[STUDY TEXT — start]

We use sequence length as the first dimension instead of the batch first. This would give us better performance since we iterate over timesteps and we want to avoid copying memory for each operation which would be the case if the matrix is not contiguous when first dimension is the batch. Therefore, we use T x B x input_sz.
Backpropagation Through Time (BPTT): This essentially means we backpropagate through all the history for each example when we calculate the gradient of the loss w.r.t. weights. Since for each layer, the weights are shared among all timesteps, long sequences will suffer greatly from vanishing/exploding gradients. Therefore, we typically truncate history by detaching hidden and cell states from computation graph after every batch so gradients stop at \(t_0\) for each bach for each sequence. We only have access to the hidden/cell states from previous batch for the same sequence but can’t propagate beyond the first timestep of each batch.

[STUDY TEXT — finish]

> TASK DIRECTIONS:
From the text on sequence-first input and backpropagation through time, list in order all the dimensions joined by "x" in the expression that follows "Therefore, we use".

[SOURCE MATERIAL — start]

formula & symmetry & case & theory & remark & result \\
\hline
CuPb3Mg3AlS8 & P-4 & interstitial H & an ML model of the study of a defect (r2SCAN+rVV10, against HSE06's band edges) & further charges may be stable & ΔE$_f$ of the defect at midgap under optimal growth conditions for its formation 1.30 eV \\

[SOURCE MATERIAL — finish]

> YOUR RESPONSE:
T, B, input_sz